Source text:
--- START ---

Austrians are proud of their contributions to world civilization. They see themselves as modern, liberal and cultured. Austrians have a great love for the outdoors (i.e., walking, skiing, climbing, etc.). Although predominantly Catholic (89%), traditional family values have been weakened by modern life and government legislation. The rate of women working outside the home is one of the highest in the industrialized world.

Meeting and Greeting

  • Shake hands with everyone present--men, women and children--at a business or social meeting; shake hands with women before men. Women should offer their hand first. Shake hands again when leaving.
  • Viennese men may kiss the hand of a woman. Accept this tradition graciously. A foreign man should not kiss the hand of an Austrian woman, since it is not expected and may come as a shock.

Names and Titles

  • Titles are very important. Use last names and appropriate titles until specifically invited by your Austrian host or colleagues to use their first names.
  • Herr/Frau + professional title + surname are used when initially addressing someone. Example: Herr Doctor Bauer. Frau + professional title + surname are also used when addressing the wife of a professional. Example: Frau Doctor Bauer. All women over 18 are Frau, even if they are not married.

--- END ---

Tasks and exercises:
(1) List every outdoor pursuit named in the text on Austrian customs.
(2) Using the text on Austrian customs, decide whether each statement agrees with it, and quote the words that decide it: (a) Most Austrians are Catholic. (b) A foreign man is expected to kiss the hand of an Austrian woman. (c) Only married women over 18 are addressed as Frau.

Raw data:

--- START ---

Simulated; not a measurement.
{"formula": "C4H9NO3", "space_group": "P2_12_12_1", "property": "orbital make-up of the electronic states", "method": {"name": "r²SCAN+rVV10, with Löwdin's projections of the states", "program": "our DFT code", "known_error": "In our tests on 61 crystals, our DFT code and VASP agreed within 0.05 eV on a centre and 1 point on a share nine times in ten, but another choice of orbitals often changes a share by 10 to 60% of itself, and typically moves a centre by 0.1 eV, or by 0.3 for an early metal's d and 0.7 for a metal's p."}, "notes": ["Our DFT code projects the states on free atoms' orbitals, made orthogonal by Löwdin's method, and our own script averages over energy, so counts and shares are approximate.", "A shell's centre is the mean energy of the middle 80% of its filled states, over all its element's atoms, and its marks are the means around their 10% and 90% points. Its count includes its share of the bonds, so a formally empty shell has one too.", "What a shell has below the lowest energy that is counted, as in the 2s bands of N, O and F, is left out, so its count can be short.", "Energies are from the valence-band top, and states are counted down to −12 eV. A shell may have gaps between its marks, so its centre is a mean and needn't be a level. Weight in a distant band can pull a mark far out, and the centre too.", "The shares of the highest filled and the lowest empty state are means over any states that are degenerate with them. Those within 0.3 eV can differ, since a flatter band nearby can outweigh that state.", "The rest of the states lies in shells that aren't named, such as most elements' outer s, or in no orbital, as between the atoms.", "The remaining notes are on the crystal's structure and ground state.", "In a crystal of molecules, the gap in r²SCAN+rVV10 was typically 35 to 45% narrower than by G₀W₀ in our tests."], "structure": {"cell": {"a": 5.068, "b": 7.479, "c": 13.552}, "sites": [["C", "4a", 0.0567, 0.0792, 0.2492], ["C", "4a", 0.0795, 0.4174, 0.4548], ["C", "4a", 0.1497, 0.1532, 0.1499], ["C", "4a", 0.1786, 0.0084, 0.0709], ["H", "4a", 0.0398, 0.3264, 0.7964], ["H", "4a", 0.0085, 0.2514, 0.1232], ["H", "4a", 0.0089, 0.73, 0.5936], ["H", "4a", 0.0474, 0.3297, 0.5181], ["H", "4a", 0.128, 0.6296, 0.6936], ["H", "4a", 0.154, 0.3369, 0.3938], ["H", "4a", 0.1773, 0.091, 0.5973], ["H", "4a", 0.2285, 0.5163, 0.4754], ["H", "4a", 0.2033, 0.9791, 0.4293], ["O", "4a", 0.1876, 0.5553, 0.2411], ["O", "4a", 0.2171, 0.8995, 0.4877], ["O", "4a", 0.2321, 0.0466, 0.3118], ["N", "4a", 0.0937, 0.7532, 0.6614]], "relaxed_in": "r²SCAN+rVV10", "starting_structure": "a measured one from the Crystallography Open Database"}, "values": {"filled_shells": {"C 2p": {"electrons_per_atom": 2.5, "centre_eV": -4.68, "lower_mark_eV": -8.3, "upper_mark_eV": -1.8}, "H 1s": {"electrons_per_atom": 0.6, "centre_eV": -5.25, "lower_mark_eV": -8.9, "upper_mark_eV": -2.0}, "O 2p": {"electrons_per_atom": 4.7, "centre_eV": -2.68, "lower_mark_eV": -7.1, "upper_mark_eV": -0.3}, "N 2p": {"electrons_per_atom": 3.9, "centre_eV": -6.83, "lower_mark_eV": -8.7, "upper_mark_eV": -3.6}}, "shares_within_0.3_eV_of_the_valence_band_top_percent": {"O 2p": 85, "C 2p": 9, "N 2p": 2, "H 1s": 2, "the rest": 2}, "shares_within_0.3_eV_of_the_conduction_band_bottom_percent": {"C 2p": 49, "O 2p": 33, "H 1s": 5, "N 2p": 1, "the rest": 11}, "shares_of_the_highest_filled_state_percent": {"O 2p": 83, "C 2p": 14, "H 1s": 1, "the rest": 2}, "shares_of_the_lowest_empty_state_percent": {"C 2p": 48, "O 2p": 34, "H 1s": 6, "N 2p": 1, "the rest": 11}}, "ground_state": {"method": "r²SCAN+rVV10", "program": "our DFT code", "energy_above_hull_meV_per_atom": 108, "magnetic_order": "none"}, "run_times": {"this_property": ["Our DFT code, r²SCAN+rVV10 single point with density of states (68 atoms, 60 k-points, 352-point k-mesh for the density of states): 5.6 min on 16 vCPUs (Intel Xeon)."]}}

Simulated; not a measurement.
{"formula": "Cr3RhIr4", "space_group": "I4/mmm", "property": "altermagnetism and spin splitting", "method": {"name": "r²SCAN", "program": "dft", "known_error": "Its classing of a given order agreed with a second analysis for all 137 antiferromagnets in our tests, so it is as sure as the calculated order and structure."}, "notes": ["The values leave out spin–orbit coupling.", "The remaining notes are on the crystal's structure and ground state.", "r²SCAN can give a metal moments that are too large, or that the real one lacks, and can choose the wrong order.", "r²SCAN's large moments on Cr made several metals' volumes over 5% too large in our tests."], "values": {"is_altermagnet": false, "largest_spin_moment_within_a_sphere_μB": 2.61}, "structure": {"cell": {"a": 3.806, "c": 15.09}, "sites": [["Cr", "2a", 0, 0, 0], ["Cr", "4e", 0, 0, 0.2485], ["Rh", "2b", 0, 0, 0.5], ["Ir", "8g", 0, 0.5, 0.1256]], "relaxed_in": "r²SCAN", "starting_structure": "a calculated one from the Alexandria database"}, "ground_state": {"method": "r²SCAN", "program": "dft", "energy_above_hull_meV_per_atom": 0, "magnetic_order": "antiferromagnetic"}, "notes_on_the_results": {"notes": ["In the calculated order, spins are opposed in all of the Cr2–Cr2 pairs at 2.69 Å and in none of the Cr1–Cr2 pairs at 3.75 Å. An element's sites are numbered as they come in the structure. The real crystal's pattern can be another.", "It isn't an altermagnet, since a translation takes one spin's atoms to the other's, which makes the two spins' bands the same at every k-point. None of the orders that were searched is one."]}}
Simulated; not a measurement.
{"solid": "TiO2", "about": "A crystal that was tested as a rival to conductors in their atomic layer deposition. It may be unstable, or no solid at these temperatures. It was relaxed from 4 structures of databases, of which the lowest goes on, with no shaking. No other forms were searched, so this needn't be the lowest or the usual one.", "method": "Plane-wave PAW DFT, with no Hubbard U or spin–orbit coupling. rev-vdW-DF2 made the structures, and the other functionals are single points on those. Each energy had a search for lower electronic states, and is extrapolated to no smearing. optB88-vdW is close kin to rev-vdW-DF2, so their agreement shows little, and RPBE has no dispersion, which leaves layered and molecular crystals strained or unbound. Every functional's thermal terms come from rev-vdW-DF2's harmonic phonons (by phonopy), at a fixed volume, with no electronic, magnetic or configurational entropy. Melting, sublimation and other changes of phase are ignored.", "lab_check": "This sort of solid hasn't been checked against measurements here.", "formation_in_eV_an_atom": {"from": "solid Ti and O₂ as an ideal gas at 1 bar", "static_energy": {"rev-vdW-DF2": -3.21, "r²SCAN+rVV10": -3.386, "optB88-vdW": -3.307, "RPBE": -2.845}, "agreement_on_that": "The methods agree on the sign, and range over 0.54 eV an atom, or 17% of their mean.", "enthalpy_at_298_K": {"rev-vdW-DF2": -3.199, "r²SCAN+rVV10": -3.374, "optB88-vdW": -3.296, "RPBE": -2.833}, "free_energy_at_200_°C": {"rev-vdW-DF2": -2.897, "r²SCAN+rVV10": -3.073, "optB88-vdW": -2.995, "RPBE": -2.532}, "free_energy_at_300_°C": {"rev-vdW-DF2": -2.835, "r²SCAN+rVV10": -3.011, "optB88-vdW": -2.932, "RPBE": -2.469}, "free_energy_at_400_°C": {"rev-vdW-DF2": -2.773, "r²SCAN+rVV10": -2.949, "optB88-vdW": -2.871, "RPBE": -2.408}}, "in_rev-vdW-DF2": {"space_group": "Pbca (61)", "volume_in_Å³_an_atom": 10.81, "shortest_distances_in_Å": {"O–O": 2.509, "O–Ti": 1.86, "Ti–Ti": 2.956}, "structure": {"cell": {"a_Å": 5.146, "b_Å": 9.214, "c_Å": 5.474, "alpha": 90.0, "beta": 90.0, "gamma": 90.0}, "fractional_positions": "Ti 0.1387 0.8711 0.9059; Ti 0.6387 0.6289 0.0941; Ti 0.3613 0.1289 0.4059; Ti 0.8613 0.3711 0.5941; Ti 0.8613 0.1289 0.0941; Ti 0.3613 0.3711 0.9059; Ti 0.6387 0.8711 0.5941; Ti 0.1387 0.6289 0.4059; O 0.4643 0.7698 0.8909; O 0.9643 0.7302 0.1091; O 0.0357 0.2302 0.3909; O 0.5357 0.2698 0.6091; O 0.5357 0.2302 0.1091; O 0.0357 0.2698 0.8909; O 0.9643 0.7698 0.6091; O 0.4643 0.7302 0.3909; O 0.8154 0.5099 0.3513; O 0.3154 0.9901 0.6487; O 0.6846 0.4901 0.8513; O 0.1846 0.0099 0.1487; O 0.1846 0.4901 0.6487; O 0.6846 0.0099 0.3513; O 0.3154 0.5099 0.1487; O 0.8154 0.9901 0.8513"}, "other_forms": [{"space_group": "I4_1/amd (141)", "higher_by_eV_an_atom": 0.0}, {"space_group": "Pbcn (60)", "higher_by_eV_an_atom": 0.0}, {"space_group": "P4_2/mnm (136)", "higher_by_eV_an_atom": 0.009}], "phonons": {"atoms_in_the_supercell": 96, "highest_in_cm⁻¹_with_no_LO–TO_splitting": 861, "zero_point_energy_in_eV_an_atom": 0.07, "entropy_at_298_K_in_J/K_a_mole_of_formula_units": 50.7}}, "Kohn–Sham_gap_in_eV_on_the_k-mesh,_which_can_miss_the_band_edges_or_a_crossing": {"rev-vdW-DF2": 2.33, "r²SCAN+rVV10": 2.71, "optB88-vdW": 2.34, "RPBE": 2.39}, "run_times": ["rev-vdW-DF2 relaxation of a crystal, 4 runs (6 to 24 atoms): 4 to 7 s each on 16 vCPUs (AMD EPYC).", "rev-vdW-DF2 single point, with a search for lower electronic states, 4 runs (6 to 24 atoms): 4 to 9 s each on 16 vCPUs (AMD EPYC).", "r²SCAN+rVV10 single point, with a search for lower electronic states (24 atoms): 19 s on 16 vCPUs (AMD EPYC).", "optB88-vdW single point, with a search for lower electronic states (24 atoms): 12 s on 16 vCPUs (AMD EPYC).", "RPBE single point, with a search for lower electronic states (24 atoms): 9 s on 16 vCPUs (AMD EPYC).", "rev-vdW-DF2 forces for phonopy's finite displacements, in the DFT code (96 atoms): 241 s on 16 vCPUs (AMD EPYC)."]}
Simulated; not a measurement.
{"formula": "NiPtSn", "space_group": "P2_1/m", "property": "magnetic ground state among collinear orders", "method": {"name": "r²SCAN", "program": "dft", "known_error": "On metals of V to Ni other than oxides and halides in our tests, it told rightly whether a magnet has a net moment or is an antiferromagnet in 82 of 96, made strong magnets' net moments 14% too large on average, and gave moments to 13 of 22 that have no magnetic order. Its competing phases and elements may have used any of our builds. Put on one zero, their energies agreed within 0.13 meV per atom in nine of ten, but about one magnetic run in fifty ended in another state."}, "notes": ["The moments are spins alone, and a site's is that within a sphere whose radius is about 0.4 of its atom's shortest bond.", "The values with spin–orbit coupling rest on a further run, with no atom moved and the spins started along c. All the others leave it out."], "caution": "Some of these results are doubtful; see the notes after them.", "values": {"magnetic_order": "ferromagnetic", "kind_of_order_is_decided_in_this_method": false, "net_moment_μB_per_formula_unit": 0.05, "magnetisation_T": 0.013, "site_moments_μB": {"Ni": 0.06}, "spin_polarisation_at_fermi_level_percent": -7, "with_spin_orbit": {"net_spin_moment_μB_per_formula_unit": 0.1}, "without_it_on_the_same_k_points": {"net_spin_moment_μB_per_formula_unit": 0.1}}, "structure": {"cell": {"a": 4.014, "b": 3.818, "c": 6.221, "beta": 100.83}, "sites": [["Ni", "2e", 0.2452, 0.25, 0.4935], ["Pt", "2e", 0.8333, 0.25, 0.8278], ["Sn", "2e", 0.6693, 0.25, 0.2251]], "relaxed_in": "r²SCAN", "starting_structure": "a calculated one from the Alexandria database"}, "ground_state": {"method": "r²SCAN", "program": "dft", "energy_above_hull_meV_per_atom": 108}, "notes_on_the_results": {"notes": ["The polarisation is averaged over about 0.1 eV, and is negative since it favours the minority spin.", "The magnetic order is undecided, since a rougher run with opposed spins, which are slight within the atomic spheres, ended near or below parallel spins and wasn't followed up. The values are for the lowest of the other states. DFT often gives a metal weak moments that the real one lacks, so this one's may not be real.", "No state is clearly lower than this one, of those found from seven collinear starts. One rougher run, whose opposed spins are slight within the atomic spheres, ended 0.7 meV per Ni above parallel spins, and isn't counted among the other states.", "Its states at the Fermi level have no value with spin–orbit coupling, since the ground state and the further runs with it and without it don't all have the same net moment, which may or may not be the coupling's doing."]}}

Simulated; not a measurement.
{"formula": "Co3C", "space_group": "Pnma", "property": "plasma frequency and Fermi velocity", "method": {"name": "r²SCAN", "program": "The DFT code and BoltzTraP2 26.3.1", "known_error": "In our tests on 28 metals, its plasma frequencies missed the measured ones by 13% in the median and were mostly too high, most of all in the magnets Fe and FeSn, at 1.7 and 2.6 times the measured."}, "notes": ["BoltzTraP2 interpolated the bands from 616 irreducible k-points. The sums over the Fermi surface are at 300 K, without spin–orbit coupling. The plasma frequency is Drude's, unscreened. All electrons are taken to have one mean free path λ, which isn't calculated. Correlations that make electrons heavier are left out.", "These are the figures of the magnetic order that is given, and can change much with that order.", "The remaining notes are on the crystal's structure and ground state.", "r²SCAN puts the magnetic metals Cr, Fe and Co too low in energy beside many of their compounds, so one that has been made can seem unstable, most of all where that element is among its competing phases.", "r²SCAN can give a metal moments that are too large, or that the real one lacks, and can choose the wrong order."], "caution": "The crystal's structure or ground state is in some doubt; see the notes after the results.", "values": {"plasma_frequency_eV": 3.31, "rms_fermi_velocity_1e5_m_per_s": 2.14, "resistivity_times_mean_free_path_1e-16_ohm_m2": 12.5, "lowest_plasma_frequency_eV": 3.2, "highest_plasma_frequency_eV": 3.46, "resistivity_times_mean_free_path_along_best_axis_1e-16_ohm_m2": 11.7, "resistivity_times_mean_free_path_along_worst_axis_1e-16_ohm_m2": 14.1, "spin_polarisation_of_current_percent": 54}, "structure": {"cell": {"a": 4.898, "b": 6.645, "c": 4.432}, "sites": [["Co", "4c", 0.0361, 0.25, 0.1594], ["Co", "8d", 0.1822, 0.0695, 0.6657], ["C", "4c", 0.3795, 0.25, 0.9444]], "relaxed_in": "r²SCAN", "starting_structure": "a calculated one from the Materials Project"}, "ground_state": {"method": "r²SCAN", "program": "dft", "energy_above_hull_meV_per_atom": 234, "magnetic_order": "ferromagnetic"}, "notes_on_the_results": {"notes": ["The plasma frequency is 3.46 eV along b, 3.27 along a and 3.20 along c, with a root mean square of 3.31.", "The resistivity times λ is 11.7 × 10⁻¹⁶ Ω m² along a, 12.0 along b and 14.1 along c, with a harmonic mean of 12.5.", "The mean plasma frequency is 2.90 eV for the majority spin and 1.59 eV for the minority spin, which add in squares. In these sums the two spins have 0.17 and 0.66 states per eV and atom, with root-mean-square velocities of 4.20 and 1.15 × 10⁵ m/s. With one relaxation time, the current's spin polarisation is 54%, in favour of the majority spin.", "The remaining notes are on the crystal's structure and ground state.", "Learned potentials relaxed some other structures of this formula and put them higher, and DFT didn't calculate them, so one may still be lower."]}, "run_times": {"this_property": ["r²SCAN single point with band energies, 6 runs (16 atoms, 640 k-points, spin-polarised): from 51 s (bands at 96 k-points) to 98 s (bands at 320 k-points) on 16 vCPUs (AMD EPYC), summing to 7.3 min.", "BoltzTraP2, band interpolation and Boltzmann transport, 3 runs (16 atoms): from 7 s (23 bands, 616 irreducible k-points) to 9 s (24 bands, 240 irreducible k-points) on 4 vCPUs (AMD EPYC), summing to 24 s.", "Together these used 2.0 vCPU-hours."]}}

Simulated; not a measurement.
{"formula": "YScCr2O8", "space_group": "F222", "property": "Bader charges", "method": {"name": "r²SCAN+U (U = 1 eV on Cr), with Bader's analysis of the density", "program": "our DFT code", "known_error": "In our tests on over 100 crystals, our DFT code's and VASP's mean charges of an element differed by 0.01 e in the median, and by about 0.3 e at most, in perchlorates, where our DFT code's match a calculation with all the electrons."}, "notes": ["A Bader charge is not an oxidation state: in a salt it's usually smaller, and in an alloy it also counts how the atoms share the space.", "Our own script averages the atoms' charges, and gives any maximum of the density on a bond between two like atoms of a non-metal or metalloid to those atoms.", "The remaining notes are on the crystal's structure and ground state.", "r²SCAN+U can choose the wrong magnetic order, or give one to a crystal that really has none.", "With a U, an order of the d orbitals can distort a crystal far more than it really does."], "values": {"mean_charges_e": {"Y": 2.3, "Sc": 2.18, "Cr": 2.11, "O": -1.09}, "mean_basin_volumes_Å3": {"Y": 11.6, "Sc": 8.7, "Cr": 7.5, "O": 14.2}}, "structure": {"cell": {"a": 6.14, "b": 9.797, "c": 9.885}, "sites": [["Y", "4a", 0, 0, 0], ["Sc", "4d", 0.25, 0.25, 0.75], ["Cr", "4b", 0, 0, 0.5], ["Cr", "4c", 0.25, 0.25, 0.25], ["O", "16k", 0.0681, 0.1561, 0.1625], ["O", "16k", 0.1722, 0.0942, 0.5969]], "relaxed_in": "r²SCAN+U (U = 1 eV on Cr)", "starting_structure": "a calculated one from the Alexandria database"}, "ground_state": {"method": "r²SCAN+U", "program": "our DFT code", "energy_above_hull_meV_per_atom": 64, "magnetic_order": "ferromagnetic"}, "notes_on_the_results": {"notes": ["The remaining notes are on the crystal's structure and ground state.", "The crystal's structure is within 0.1 Å of space group I-4m2.", "The crystal's relaxation began in space group I-4m2 with 12 atoms in the primitive cell, and didn't keep that symmetry.", "In our tests on oxides of tetravalent or pentavalent Cr, so narrow a gap in r²SCAN with a U was typically a quarter of HSE06's. So it may be several times too narrow, though the only one that we could set against measurement was too wide."]}, "run_times": {"this_property": ["Our DFT code, r²SCAN+U single point with Bader charges (12 atoms, 256 k-points, spin-polarised): 77 s on 4 vCPUs (AMD EPYC)."]}}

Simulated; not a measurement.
{"formula": "Y10Ga3Sb3", "space_group": "P-62m", "property": "Mössbauer parameters", "of": {"nucleus": "121Sb"}, "method": {"name": "r²SCAN", "program": "dft", "known_error": "In our tests its isomer shifts missed 16 measured ones by 0.5 mm/s on average, and its quadrupole couplings missed 83 measured ones of various elements, three of them Sb's, by 10% in the median."}, "notes": ["The parameters are for atoms at rest. Velocities are for the γ ray of 37.13 keV. The coupling is eQVzz, for the ground level's tabulated quadrupole moment Q of −543 mb (Stone, IAEA, INDC(NDS)-0833, 2021).", "The hyperfine field rests on the calculated magnetic order, leaves out its orbital and dipolar parts, and isn't given as a value. At Sb in Pd₂MnSb it was 15% too large (Phys. Rev. C 13, OSTI 7362589).", "The isomer shift is against InSb, from the density at the nucleus by a straight line that is fitted to the measured shifts of 16 sites. In our tests that line put InSb itself at +0.47 mm/s, and not at zero. How well it ranks similar crystals hasn't been tested.", "Spin–orbit coupling is left out, which can move the gradients at and beside Sb. In our tests it moved some heavy elements' by next to nothing, and Bi's in Bi₂Se₃ by over half.", "The gradients are those of the magnetic state, whose order, uneven filling of the orbitals or slight distortion can give a site a gradient or an asymmetry that the structure's symmetry forbids."], "caution": "The crystal's structure or ground state is in some doubt; see the notes after the results.", "structure": {"cell": {"a": 8.756, "c": 6.529}, "sites": [["Y", "3f", 0.2408, 0, 0], ["Y", "3g", 0.7604, 0, 0.5], ["Y", "4h", "1/3", "2/3", 0.2399], ["Ga", "3f", 0.6069, 0, 0], ["Sb", "3g", 0.3967, 0, 0.5]], "relaxed_in": "r²SCAN", "starting_structure": "a calculated one from the Alexandria database"}, "values": {"sites": {"Sb": {"isomer_shift_mm_per_s": 1.59, "quadrupole_coupling_mm_per_s": -4.39, "Vzz_1e21_V_per_m2": 10.0, "asymmetry": 0.39, "Vzz_axis": "along c", "contact_hyperfine_field_T": null}}}, "ground_state": {"method": "r²SCAN", "program": "dft", "energy_above_hull_meV_per_atom": 2, "magnetic_order": "ferromagnetic", "kind_of_order_is_decided_in_this_method": false}, "notes_on_the_results": {"notes": ["At Sb the calculation gives a contact hyperfine field of −3.3 T, counted as positive along the crystal's net spin moment.", "By Löwdin's projections, Sb's valence shell holds 1.48 s and 3.86 p electrons, of which the p orbital along the axis of Vzz holds 1.24 electrons, and the two across it 1.31 each on average. These counts move charge from anions to cations, so they compare only between sites with like neighbours, and to about 0.03 electron. In our tests an imbalance of under 0.2 electron followed the gradient poorly. In a few test crystals an s electron was worth about −19 mm/s of shift, and a p electron +1.", "The remaining notes are on the crystal's structure and ground state.", "The magnetic order is undecided, since the lowest states are too close to rank with confidence. DFT often gives a metal weak moments that the real one lacks, so this one's may not be real."]}, "run_times": {"this_property": ["r²SCAN single point with electric field gradients, 2 runs (16 atoms, spin-polarised): 81 s (288 k-points) and 1.8 min (640 k-points) on 16 vCPUs (AMD EPYC).", "r²SCAN single point (16 atoms, 288 k-points, spin-polarised): 1.7 min on 16 vCPUs (AMD EPYC).", "Together these used 77 vCPU-minutes."]}}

--- END ---

Answers by item:
(1) walking, skiing, climbing

(2)
(a) Yes: "predominantly Catholic (89%)"
(b) No: "A foreign man should not kiss the hand of an Austrian woman, since it is not expected and may come as a shock."
(c) No: "All women over 18 are Frau, even if they are not married."